Method according to claim 1, wherein the equivalent circuit (E) models the resonant filter elements (F1-F6) of the microwave filter (1).
Method according to claim 1 or 2, wherein the first temperature corresponds to room temperature.
Method according to one of claims 1 to 3, wherein the second temperature corresponds to a temperature above room temperature, for example above 50°C, in particular between 60 °C and 100 °C.
Method according to one of the preceding claims, wherein the microwave filter (1), as resonant filter elements (F1-F6), comprises multiple resonant filter cavities (C1-C6).
Method according to claim 5, wherein the multiple resonant filter cavities (C1-C6) are defined by a wall structure (110-115) of a housing (11) of the microwave filter (1) and are electromagnetically coupled by openings (O32, 021, 016, O65, O54) in the wall structure (110-115).

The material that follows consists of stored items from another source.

Q: What does ML-DFT-r2SCAN give for a (201)-oriented surface of Ca4 H6 O1 (P42/nmc)?
A: The ionization energy is 4.75 eV.

Task: estimate the ML-RPBE result for the (100) surface of GaSb (Cmcm).
Answer: surface energy σ 0.12 J m-2

Q: What does ML-DFT-r2SCAN give for an isolated In solute atom in copper (Cu) (Fm-3m)?
A: The impurity solution energy relative to its pure element is 0.38 eV.

Task: estimate the ML-DFT-r2SCAN result for Sn0.82Al0.18O1.91 glass (remark: a learned potential made the glass).
Answer: static k value 13.8

Q: What does ML-r2SCAN+rVV10 with HSE06 band edges give for orthorhombic ScAlN2(100) [wurtzite (11-20)] on tetragonal zinc fluoride (101), fit 2?
A: The valence band offset (film relative to the substrate) is 2.99 eV.

Q: What does ML-DFT-r2SCAN give for a neutral O-site vacancy in Ni5 O24 Sr15 (Pmmm) (under oxygen-rich conditions)?
A: The formation energy E_f is 0.61 eV.

Q: What does ML-r2SCAN+rVV10 give for C15H12F2N2Pt2 (P-1)?
A: The heat of formation is -0.11 eV/atom.

Q: What does ML-r2SCAN+rVV10 give for the cubic YMg(110)/rhombohedral KNdTe2(10-14) interface (remark: this method failed a lab check)?
A: The work of separation is 0.91 J m-2.

Q: What does ML-DFT-r2SCAN give for the crystalline Hf3WN4/alumina interface, with 2 O/nm² at the interface (remark: a learned potential made the glass; this method failed a lab check)?
A: The Φm,eff is 4.03 eV.

Task: estimate the ML-DFT-r2SCAN result for Cu2 Ga4 La3 (Cm).
Answer: heat of formation -0.56 eV/atom

Task: estimate the ML-r2SCAN+rVV10 result for Au1 S2 Se1 (P1).
Answer: heat of formation 0.07 eV/atom

Task: estimate the ML-r2SCAN+rVV10 with HSE06 band edges result for the interface between tin(100) and ceria(110).
Answer: n-type barrier height 0.84 eV

Task: estimate the ML-DFT-r2SCAN result for Ag2 Al1 Hf2 In1 Ni2 (P-4m2).
Answer: rigidity modulus 46.3 GPa

Task: estimate the ML-DFT-r2SCAN result for N1 Pt1 Ti2 (R-3m).
Answer: estimated bandgap 0.00 eV

Task: estimate the ML-DFT-r2SCAN result for Al8 Be2 O16 Si1 (R3m).
Answer: hole effective mass 5.3 mₑ

Q: What does ML-PBE0 give for Ho2TiO5 (C2/c)?
A: The static dielectric constant ε0 is 20.1.

Task: estimate the ML-r2SCAN+rVV10 result for the (112) surface of Sc2SnSe6 (P21/c).
Answer: ionization energy 5.60 eV

Q: What does ML-DFT-r2SCAN give for a dilute Mn solute in Zr (P63/mmc)?
A: The impurity solution energy relative to its pure element is 0.36 eV.

Q: What does ML-r2SCAN+rVV10 give for Al0.65Sc0.25La0.1O1.5 glass (remark: a learned potential made the glass)?
A: The ΔEf is -3.44 eV/atom.

Task: estimate the ML-r2SCAN+rVV10 result for CsIn7S9 (Pmmn).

Method according to one of the preceding claims, wherein parameters of a scattering matrix are determined and stored for each temperature when measuring the frequency responses at the different temperatures.

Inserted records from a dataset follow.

Neural-network predictions for known or invented materials (not calculations)

According to ML-r²SCAN, La2Ta2O7Cl2 in C2/m (at 300 K) has a lattice contribution to thermal conductivity in the isotopically pure limit of 6.2 W/(m K).
At the ML-r²SCAN level, cubic KPtF₃ in Pm-3m, cubic shows a valence-band hole effective mass of 1.15 m₀.
At the ML-r2SCAN+rVV10 level, orthorhombic Sr₃InPS₇ in Pnma, orthorhombic shows a G of 19.7 GPa.
According to ML-r2SCAN+rVV10 with HSE06 band edges, a scandium trialuminide (111) coating on zirconia (−111) (baddeleyite structure) has an electron barrier height of 1.15 eV.
According to ML-r²SCAN, Sr3Ca2Ta2O10 in P-1 has a static dielectric constant ε0 of 27.3.
According to ML-RPBE, the orthorhombic ScCo (010) surface in Cmcm, orthorhombic has a CO adsorption energy (RPBE) of -1.85 eV.
At the ML-r2SCAN and HSE06 level, monoclinic SrMgIrO₅ in C2/c, monoclinic shows an electronic contribution to the dielectric constant of 5.95.
According to ML-HSE06 + SOC, the interface of silicon with GaAs₀.₈₇₅P₀.₁₂₅ on Si₀.₂₅Sn₀.₇₅(001) (remark: this method failed a lab check) has an Ec(GaAs₀.₈₇₅P₀.₁₂₅) - Ec(Si) of 0.48 eV.
According to ML-r²SCAN, monoclinic Na₄P₂S₆ in C2/m, monoclinic (T = 300 K) has a lattice contribution to thermal conductivity in the isotopically pure limit of 1.41 W/(m K).
According to ML-r²SCAN, a-IGZO (Ga:In:Zn = 63:34:3) (remark: a learned potential made the glass) has a DC dielectric constant of 13.1.
According to an ML model of a learned potential, amorphous Al49Si34Y17 oxide has a density of 3.08 g/cc.
At the ML model of a learned potential level, a-SiTiLaON (25.1 at.% Si, 8.5 at.% Ti, 3.3 at.% La, 44.8 at.% O and 18.3 at.% N) shows a density of 3.25 g/cc.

Method according to one of the preceding claims, wherein each resonant filter element (F1-F6) is associated with one tuning mechanism (13, 14).
Method according to claim 8, wherein the tuning mechanism (13, 14) of a resonant filter element (F1-F6) comprises one tuning element (13, 14) arranged on a housing (11) of the resonant filter element (F1-F6), wherein the temperature drift of the associated resonant filter element (F1-F6) is compensated for by selecting the material and/or shape of the tuning element (13, 14).
Method according to claim 8, wherein the tuning mechanism (13, 14) of a resonant filter element (F1-F6) comprises at least two tuning elements (13, 14) arranged on a housing (11) of the resonant filter element (F1-F6) and each extending into a cavity (C1-C6) of the resonant filter element (F1-F6) with a shaft portion (132, 142), wherein the two tuning elements (13, 14) each are movable with respect to the housing (11) along an adjustment direction (A1, A2) to adjust the length (L1, L2) of the shaft portion (132, 142) extending into the housing (11).
Method according to claim 10, wherein the two tuning elements (13, 14) are movable with respect to the housing (11) independent of each other.